Update on three promising artists. Here Monitor art critic Theodore F. Wolff gives progress reports on three painters, two of whom he has discussed at length before, and one who has only recently come to his attention.

TERENCE LA NOUE's exhibition at the Andr'e Emmerick Gallery here is an unqualified success. It not only presents a number of his best works to date; it also celebrates his move to a gallery long associated with some of the best and most adventuresome art of recent years. Mr. La Noue's large, colorful, and profoundly contemplative modernist paintings are both beautiful and challenging, and they manage to refute the charge so often heard these days that modernism is dead. I'm pleased by his success - partly, I must confess, because I ventured several years ago to predict that La Noue would one day end up in the art history books, a prediction that now seems likely to come true.

La Noue, I suspect, is one of today's relatively few artists of whom the original modernists - as well as the great figures from 1905 to 1950 - would have approved.

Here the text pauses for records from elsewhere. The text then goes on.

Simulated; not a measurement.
{"formula": "LaV2O6(IO3)", "space_group": "Pbcm", "property": "point defect", "of": {"defect": "interstitial O"}, "method": {"name": "HSE06 supercell at one k-point, with the atoms held where r²SCAN left them after a search in PBEsol, and corrected for its size", "program": "VASP 6.6.1, with our DFT code for the band gap and the permittivities, and pydefect 0.10.1 for the correction"}, "notes": ["Charges from +4 to −2 were calculated, in a supercell of 104 atoms whose images lie 10.2 Å apart. There, at one mean-value k-point, away from Γ, VASP relaxed 25 defect structures with PBEsol, and then, with r²SCAN, the best at each charge that the defect held. A relaxation stops, often at its first step in the second functional, once it is predicted to gain under 4 meV more in the first or 8 meV in the second, and that gain is counted. One that runs out of steps may have up to 50 meV left. The size correction (after Kumagai and Oba) uses a static permittivity of 12 to 22 by axis.", "VASP then ran HSE06 on seven of the defect's structures and on the perfect cell, with the atoms held. Those are the states that were stable in r²SCAN or might become so, and the hybrid hasn't tested any other charge. The valence-band top is the perfect cell's highest level, moved by r²SCAN's step from its k-point to the true top, and the gap of 4.0 eV is HSE06's by our DFT code. These values leave out spin–orbit coupling, which hardly changes the ground state's gap.", "Each charge's spin was chosen at a k-point that splits degenerate levels, and in PBEsol unless another came close there, so a higher one may be the true one. Only its likeliest places were calculated, so a lower one may have been missed. Only the nearest neighbours are listed, so longer bonds may be left out.", "In such a compound of V, HSE06's gap may be too wide as well as too narrow, and the levels' depths err with it.", "The remaining notes are on the crystal's structure and ground state.", "In our tests on thirteen oxides of pentavalent V, the gap in r²SCAN was from 13% narrower than the measured one to 30% wider, and more often wider."], "caution": "Some of these results are doubtful; see the notes after them.", "structure": {"cell": {"a": 7.105, "b": 14.63, "c": 7.285}, "sites": [["La", "4d", 0.1521, 0.0485, 0.25], ["V", "4c", 0.4726, 0.25, 0], ["V", "4d", 0.1789, 0.7711, 0.25], ["I", "4d", 0.2961, 0.4421, 0.25], ["O", "4c", 0.7442, 0.25, 0], ["O", "4d", 0.0095, 0.6951, 0.25], ["O", "4d", 0.0833, 0.8735, 0.25], ["O", "4d", 0.4619, 0.7768, 0.25], ["O", "4d", 0.4773, 0.9953, 0.25], ["O", "8e", 0.1761, 0.5082, 0.0718], ["O", "8e", 0.3404, 0.1591, 0.0416]], "relaxed_in": "r²SCAN", "starting_structure": "a measured one from the Crystallography Open Database"}, "values": {"host_band_gap_eV": 3.95, "stable_charges": [4, 2, 0, -2], "further_charges_may_be_stable": true, "transition_levels": [{"charges": "+4/+2", "above_valence_band_eV": 0.98, "below_conduction_band_eV": 2.97}, {"charges": "+2/0", "above_valence_band_eV": 1.16, "below_conduction_band_eV": 2.8}, {"charges": "0/-2", "above_valence_band_eV": 2.95, "below_conduction_band_eV": 1.01}]}, "ground_state": {"method": "r²SCAN", "program": "our DFT code", "energy_above_hull_meV_per_atom": 0, "magnetic_order": "none"}, "notes_on_the_results": {"notes": ["As the Fermi level rises through the gap, the defect's charge goes from +4 to +2, then 0, then −2. (+4/+2) lies 0.98 eV above the valence-band top and 2.97 eV below the conduction-band bottom. It takes more than one electron at once (negative U), and there the charge +3 lies 0.16 eV higher. (+2/0) lies 1.16 eV above the valence-band top and 2.80 eV below the conduction-band bottom. It takes more than one electron at once, but there the charge +1 lies 0.05 eV higher, so near that a negative U isn't shown. (0/−2) lies 2.95 eV above the valence-band top and 1.01 eV below the conduction-band bottom. It takes more than one electron at once (negative U), and there the charge −1 lies 0.49 eV higher.", "Counting from the valence-band top, the study from r²SCAN's energies, in the same gap, has (+4/+2) at 1.02 eV; (+2/0) at 1.07 eV; (0/−2) at 2.76 eV.", "At a charge of −2, it has 1 V at 1.67 Å, and one O atom has moved 0.8 Å away from it. At a charge of 0, it has 1 O at 1.48 Å. At a charge of +2, it has 2 O at 1.39 to 1.51 Å, and one O atom has moved 0.8 Å towards it. At a charge of +4, with two unpaired electrons and 90% of the atoms' spin on two O, it has 1 O at 1.25 Å, and one I atom has moved 0.9 Å away from it.", "At a charge of +4, HSE06 leaves a force of 1.9 eV/Å, net of any in the perfect cell, on an atom, so that state might gain up to some tenths of an eV by relaxing.", "Not every starting structure settled in the search for a distortion that traps a hole at a charge of −2, so a lower state at a charge of −1 may have been missed."], "on_the_method": {"known_error": "This sort of defect wasn't checked systematically, but donors' levels deeper than 0.1 eV were 0.3 eV from measured ones on average, and anion vacancies' 0.5 eV."}}, "run_times": {"this_property": ["Our DFT code, r²SCAN single point (52 atoms, 18 k-points): 28 s on 4 vCPUs (AMD EPYC).", "Our DFT code, HSE06 single point with band energies (52 atoms, 18 k-points, bands at 1 k-point): 7.7 min on 32 vCPUs (AMD EPYC).", "Our DFT code, r²SCAN single point with band energies (52 atoms, 24 k-points, bands at 4 k-points): 16 s on 16 vCPUs (AMD EPYC).", "Our DFT code, r²SCAN DFPT Γ-point phonons, permittivity and Born charges with their ground state (52 atoms, 24 k-points, further k-points of its own for the field's response): 6.4 min on 16 vCPUs (AMD EPYC).", "pydefect, finite-size charge corrections, 41 runs: 2 to 7 s each on 4 vCPUs, summing to 2.0 min.", "Its runs, timed or not, include those on the perfect crystal, and the semilocal search for the defect's structures."]}}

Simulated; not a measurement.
{"formula": "FeAl3", "space_group": "Cmcm", "property": "orbital make-up of the electronic states", "method": {"name": "r²SCAN, with Löwdin's projections of the states", "program": "our DFT code", "known_error": "In our tests on 61 crystals, our DFT code and VASP agreed within 0.05 eV on a centre and 1 point on a share nine times in ten, but another choice of orbitals often changes a share by 10 to 60% of itself, and typically moves a centre by 0.1 eV, or by 0.3 for an early metal's d and 0.7 for a metal's p."}, "notes": ["Our DFT code projects the states on free atoms' orbitals, made orthogonal by Löwdin's method, and our own script averages over energy, so counts and shares are approximate.", "A shell's centre is the mean energy of the middle 80% of its filled states, over all its element's atoms, and its marks are the means around their 10% and 90% points. Its count includes its share of the bonds, so a formally empty shell has one too.", "Energies are from the Fermi level, and states are counted down to −12 eV, or −17 for Al 3p. A shell may have gaps between its marks, so its centre is a mean and needn't be a level. Weight in a distant band can pull a mark far out, and the centre too.", "Densities of states are of both spins, and are converged to about 5%, except beside narrow peaks and in dips. Those at the Fermi level are averaged over about 0.1 eV, so beside a steep edge they take in its tail.", "The rest of the states lies in shells that aren't named, such as most elements' outer s, or in no orbital, as between the atoms. Most metals' empty p shells aren't projected on, so their neighbours' counts and shares take in part of that weight.", "The remaining notes are on the crystal's structure and ground state.", "The crystal's structure is within 0.1 Å of space group P6_3/mmc.", "r²SCAN puts the magnetic metals Cr, Fe and Co too low in energy beside many of their compounds, so one that has been made can seem unstable, most of all where that element is among its competing phases.", "r²SCAN can give a metal moments that are too large, or that the real one lacks, and can choose the wrong order."], "caution": "The crystal's structure or ground state is in some doubt; see the notes after the results.", "values": {"filled_shells": {"Fe 3d": {"electrons_per_atom": 7.2, "centre_eV": -1.54, "lower_mark_eV": -3.4, "upper_mark_eV": -0.5}, "Al 3p": {"electrons_per_atom": 2.2, "centre_eV": -3.93, "lower_mark_eV": -8.2, "upper_mark_eV": -0.9}}, "states_at_the_fermi_level_per_eV_per_atom": 0.34, "mean_states_per_eV_per_atom_in_ranges_from_the_fermi_level": {"−1.5 to 0 eV": 0.89, "−0.3 to 0 eV": 0.35, "0 to 0.3 eV": 0.32, "0 to 1.5 eV": 0.24}, "shares_at_the_fermi_level_percent": {"Fe 3d": 59, "Al 3p": 32, "the rest": 9}, "states_at_the_fermi_level_per_eV_per_atom_of_its_element": {"Fe 3d": 0.79, "Al 3p": 0.15}}, "structure": {"cell": {"a": 4.135, "b": 7.071, "c": 7.699}, "sites": [["Fe", "4c", 0, 0.1645, 0.25], ["Al", "4c", 0, 0.4995, 0.25], ["Al", "8f", 0, 0.1669, 0.5771]], "relaxed_in": "r²SCAN", "starting_structure": "a calculated one from the Alexandria database"}, "ground_state": {"method": "r²SCAN", "program": "our DFT code", "energy_above_hull_meV_per_atom": 28, "magnetic_order": "antiferromagnetic"}, "notes_on_the_results": {"notes": ["Within 1.5 eV of the Fermi level the density of states, per eV and atom and averaged over about 0.1 eV, is highest (1.37) at −0.90 eV. It stays above half of that from −1.98 to −0.38 eV, which reaches beyond those 1.5 eV. Within 1.5 eV of the Fermi level it is lowest (0.11) at +0.85 eV.", "The remaining notes are on the crystal's structure and ground state.", "The crystal's relaxation moved far from the starting structure.", "The crystal's relaxation began in space group Pnma with 16 atoms in the primitive cell, and ended within 0.03 Å of the higher symmetry of space group Cmcm.", "Another structure of this formula, one built by analogy with a form of FeGa₃, in space group P4_2/mnm, lies 9 meV per atom below the crystal."]}, "run_times": {"this_property": ["Our DFT code, r²SCAN single point with density of states (16 atoms, 225 k-points, 1,440-point k-mesh for the density of states, spin-polarised): 1.8 min on 16 vCPUs (AMD EPYC)."]}}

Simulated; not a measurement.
{"formula": "Cr2ZnN", "space_group": "R3m", "property": "orbital make-up of the electronic states", "method": {"name": "r²SCAN, with Löwdin's projections of the states", "program": "our DFT code", "known_error": "In our tests on 61 crystals, our DFT code and VASP agreed within 0.05 eV on a centre and 1 point on a share nine times in ten, but another choice of orbitals often changes a share by 10 to 60% of itself, and typically moves a centre by 0.1 eV, or by 0.3 for an early metal's d and 0.7 for a metal's p."}, "notes": ["Our DFT code projects the states on free atoms' orbitals, made orthogonal by Löwdin's method, and our own script averages over energy, so counts and shares are approximate.", "A shell's centre is the mean energy of the middle 80% of its filled states, over all its element's atoms, and its marks are the means around their 10% and 90% points. Its count includes its share of the bonds, so a formally empty shell has one too.", "What a shell has below the lowest energy that is counted, as in the 2s bands of N, O and F, is left out, so its count can be short.", "In our tests against measurement (in arXiv:1505.05245 and arXiv:2007.11150), r²SCAN put the d states of Zn and Cd 1.6 to 3.2 eV too high.", "Energies are from the Fermi level, and states are counted down to −12 eV, or −17 for Zn 3d. A shell may have gaps between its marks, so its centre is a mean and needn't be a level. Weight in a distant band can pull a mark far out, and the centre too.", "Densities of states are of both spins, and are converged to about 5%, except beside narrow peaks and in dips. Those at the Fermi level are averaged over about 0.1 eV, so beside a steep edge they take in its tail.", "The rest of the states lies in shells that aren't named, such as most elements' outer s, or in no orbital, as between the atoms. Most metals' empty p shells aren't projected on, so their neighbours' counts and shares take in part of that weight.", "The remaining notes are on the crystal's structure and ground state.", "A non-collinear magnetic order, of which none was calculated, may be lower.", "r²SCAN can give a metal moments that are too large, or that the real one lacks, and can choose the wrong order.", "r²SCAN puts the magnetic metals Cr, Fe and Co too low in energy beside many of their compounds, so this crystal's energy above the hull may be too high."], "caution": "The crystal's structure or ground state is in some doubt; see the notes after the results.", "values": {"filled_shells": {"Cr 3d": {"electrons_per_atom": 4.9, "centre_eV": -2.51, "lower_mark_eV": -6.2, "upper_mark_eV": -0.8}, "Zn 3d": {"electrons_per_atom": 10.0, "centre_eV": -7.24, "lower_mark_eV": -7.7, "upper_mark_eV": -6.8}, "N 2p": {"electrons_per_atom": 4.2, "centre_eV": -5.79, "lower_mark_eV": -7.5, "upper_mark_eV": -2.5}}, "states_at_the_fermi_level_per_eV_per_atom": 0.21, "mean_states_per_eV_per_atom_in_ranges_from_the_fermi_level": {"−1.5 to 0 eV": 0.64, "−0.3 to 0 eV": 0.28, "0 to 0.3 eV": 0.35, "0 to 1.5 eV": 0.5}, "shares_at_the_fermi_level_percent": {"Cr 3d": 82, "N 2p": 5, "Zn 3d": 1, "the rest": 12}, "states_at_the_fermi_level_per_eV_per_atom_of_its_element": {"Cr 3d": 0.35, "Zn 3d": 0.005, "N 2p": 0.041}}, "structure": {"cell": {"a": 2.799, "c": 20.33}, "sites": [["Cr", "3a", 0, 0, 0], ["Cr", "3a", 0, 0, 0.216], ["Zn", "3a", 0, 0, 0.4405], ["N", "3a", 0, 0, 0.6081]], "relaxed_in": "r²SCAN", "starting_structure": "a calculated one from the Alexandria database"}, "ground_state": {"method": "r²SCAN", "program": "our DFT code", "energy_above_hull_meV_per_atom": 126, "magnetic_order": "antiferromagnetic"}, "notes_on_the_results": {"notes": ["Within 1.5 eV of the Fermi level the density of states, per eV and atom and averaged over about 0.1 eV, is highest (0.99) at −1.40 eV. Within 1.5 eV of the Fermi level it is lowest (0.21) at −0.05 eV.", "The remaining notes are on the crystal's structure and ground state.", "In its magnetic order, a distortion strains the crystal by up to 0.9% and shifts atoms by up to 0.06 Å, which is averaged out in the structure that is given."]}, "run_times": {"this_property": ["Our DFT code, r²SCAN single point with density of states (16 atoms, 336 k-points, 1,680-point k-mesh for the density of states, spin-polarised): 2.7 min on 16 vCPUs (AMD EPYC)."]}}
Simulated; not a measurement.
{"formula": "HfMnAs2", "space_group": "P-6m2", "property": "electric field gradients and quadrupole couplings", "method": {"name": "r²SCAN", "program": "dft", "known_error": "In our tests on 74 crystals, none a known magnet or with a U, 83 quadrupole couplings lay typically 10% from the measured ones, but small ones can be far off, and in four salts with nearly degenerate d orbitals Fe's Mössbauer splittings were mostly 1.6 to 3 times too large."}, "notes": ["The gradients are for atoms at rest. Vzz is the tensor's principal value of largest size. A coupling is the size of eQVzz/h, for the isotope's tabulated quadrupole moment Q (Stone, IAEA, INDC(NDS)-0833, 2021). A site's number counts its element's sites in the structure's order.", "Spin–orbit coupling is left out, which can move the gradients at and beside Hf. In our tests it moved some heavy elements' by next to nothing, and Bi's in Bi₂Se₃ by over half.", "The gradients are those of the magnetic state, whose order, uneven filling of the orbitals or slight distortion can give a site a gradient or an asymmetry that the structure's symmetry forbids. Where it makes a site's atoms differ, the largest is given. An NQR line leaves out the hyperfine field of that order, which would split it.", "The remaining notes are on the crystal's structure and ground state.", "r²SCAN can give a metal moments that are too large, or that the real one lacks, and can choose the wrong order."], "caution": "Some of these results are doubtful; see the notes after them.", "structure": {"cell": {"a": 3.789, "c": 12.165}, "sites": [["Hf", "2g", 0, 0, 0.3655], ["Mn", "2h", "1/3", "2/3", 0.1235], ["As", "1a", 0, 0, 0], ["As", "1d", "1/3", "2/3", 0.5], ["As", "2i", "2/3", "1/3", 0.2365]], "relaxed_in": "r²SCAN", "starting_structure": "a calculated one from the Open Quantum Materials Database"}, "values": {"sites": {"Hf": {"Vzz_1e21_V_per_m2": -10.8, "asymmetry": 0.0, "isotope": "177Hf", "quadrupole_coupling_size_MHz": 883, "highest_NQR_line_MHz": 189}, "Mn": {"Vzz_1e21_V_per_m2": -0.89, "asymmetry": 0.0, "isotope": "55Mn", "quadrupole_coupling_size_MHz": 7.07, "highest_NQR_line_MHz": 2.12}, "As1": {"Vzz_1e21_V_per_m2": -3.63, "asymmetry": 0.0, "Vzz_axis": "along c", "isotope": "75As", "quadrupole_coupling_size_MHz": 27.3, "highest_NQR_line_MHz": 13.6}, "As2": {"Vzz_1e21_V_per_m2": -0.79, "asymmetry": 0.0, "Vzz_axis": "along c", "isotope": "75As", "quadrupole_coupling_size_MHz": 5.92, "highest_NQR_line_MHz": 2.96}, "As3": {"Vzz_1e21_V_per_m2": 5.45, "asymmetry": 0.0, "Vzz_axis": "along c", "isotope": "75As", "quadrupole_coupling_size_MHz": 41.0, "highest_NQR_line_MHz": 20.5}}}, "ground_state": {"method": "r²SCAN", "program": "dft", "energy_above_hull_meV_per_atom": 98, "magnetic_order": "antiferromagnetic"}, "notes_on_the_results": {"notes": ["By Löwdin's projections, As1's p orbital along the axis of Vzz holds 1.34 electrons, and the two across it 1.30 each on average; As2's p orbital along the axis of Vzz holds 1.32 electrons, and the two across it 1.28 each on average; As3's p orbital along the axis of Vzz holds 1.32 electrons, and the two across it 1.38 each on average. These counts move charge from anions to cations, so they compare only between sites with like neighbours, and to about 0.03 electron. In our tests an imbalance of under 0.2 electron followed the gradient poorly.", "At Hf and Mn, a coarser mesh of k-points may change the gradient by up to a quarter, or by 0.04 × 10²¹ V/m² where it is small.", "The remaining notes are on the crystal's structure and ground state.", "The crystal lies 98 meV per atom above another structure of this formula, one from our own calculations in space group P-3m1."]}, "run_times": {"this_property": ["r²SCAN single point with electric field gradients, 2 runs (16 atoms, spin-polarised): 42 s (338 k-points) and 73 s (867 k-points) on 16 vCPUs (Intel Xeon).", "r²SCAN single point (16 atoms, 392 k-points, spin-polarised): 27 s on 16 vCPUs (AMD EPYC).", "Together these used 38 vCPU-minutes."]}}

He not only has a deep understanding of what they preached and produced, but has also carried the best of their tradition forward into a period of creative and critical confusion none of them could have anticipated. Significantly, he has done so without recourse to dogma or orthodox formalism, but has trusted to the spirit, values, and ideals of modernism to help him evolve his personal style.

He has, of course, also looked long and hard at the work of his modernist predecessors and at that of older and foreign cultures, and has thoroughly assimilated what he saw. La Noue, in short, comes totally into his own with this exhibition.

Not everyone, of course, will respond favorably to his work. Some may find it too abstract, dense, or demanding. And, paradoxically, others might find it too seductively beautiful or even too decorative. Should any of these reactions occur, I can only suggest that the offending paintings be given time and careful study. For, if they are, I'm certain they will shortly begin to work their own special kind of magic.

At the Andr'e Emmerich Gallery through Jan. 31. An excellent catalog with text and six color plates can be ordered for $8 postpaid from the gallery at 41 East 57th St., New York, NY, 10022. FREDERICK BROSEN, whose minutely rendered watercolors of urban views can be seen at the Staempfli Gallery here, is an altogether different kind of artist from La Noue. For one thing, he's a dedicated realist, and for another, his imagery depends for its impact on precise draftsmanship rather than on color or formal inventiveness.

Clarity and authenticity - both atmospheric and architectural - dominate, whether it be in a study of a deserted street in Brooklyn, a stark interior of an old building, a quiet corner of a park, or a bird's-eye view of Boston. And yet, because Mr. Brosen is a sensitive and astute artist rather than a topographical draftsman, the results are often extraordinarily warm and engaging.

``Lafayette Avenue at Canal Street'' and ``DeGraw Street, Brooklyn,'' for instance, are both first-rate ``portraits'' of their subjects and subtle reminders that cities exist for people.

Although men and women never appear in his pictures, one becomes increasingly aware of, and curious about, those who occupy the buildings and walk upon the streets he depicts.

Their very absence dramatizes their reality, for Brosen portrays the city in much the same way Van Gogh painted a pair of old shoes: lovingly, and with full awareness of the humanity that fills them.

My only reservations have to do with technical matters, with the occasional dryness of his execution, and the still somewhat ``tinted'' quality of his color. But I'm not concerned, for these latest works represent a significant advance over his 1983 show and justify my belief that he is well on his way to becoming one of America's better younger realists.

At the Staempfli Gallery, 47 East 77th Street, Through Feb. 7. GRAHAM CAMPBELL is an English-born painter who came to the United States in 1976 at the age of 30 to study, teach, and paint. If audacity, toughness, and a refusal to compromise are artistic virtues, then Mr. Campbell is a very virtuous painter indeed.

Everything about his dramatic, passionately painted canvases of oddly organic, vaguely mythic forms reflects these qualities - with the result that they are often difficult to empathize with and even more difficult to like.

But they are extremely powerful and provocative works of depth and daring. And, even if one does not particularly like what he has so far produced, it's clear they could lead to great things for Campbell.

At CDS Gallery, 13 East 75th Street, through Jan. 31.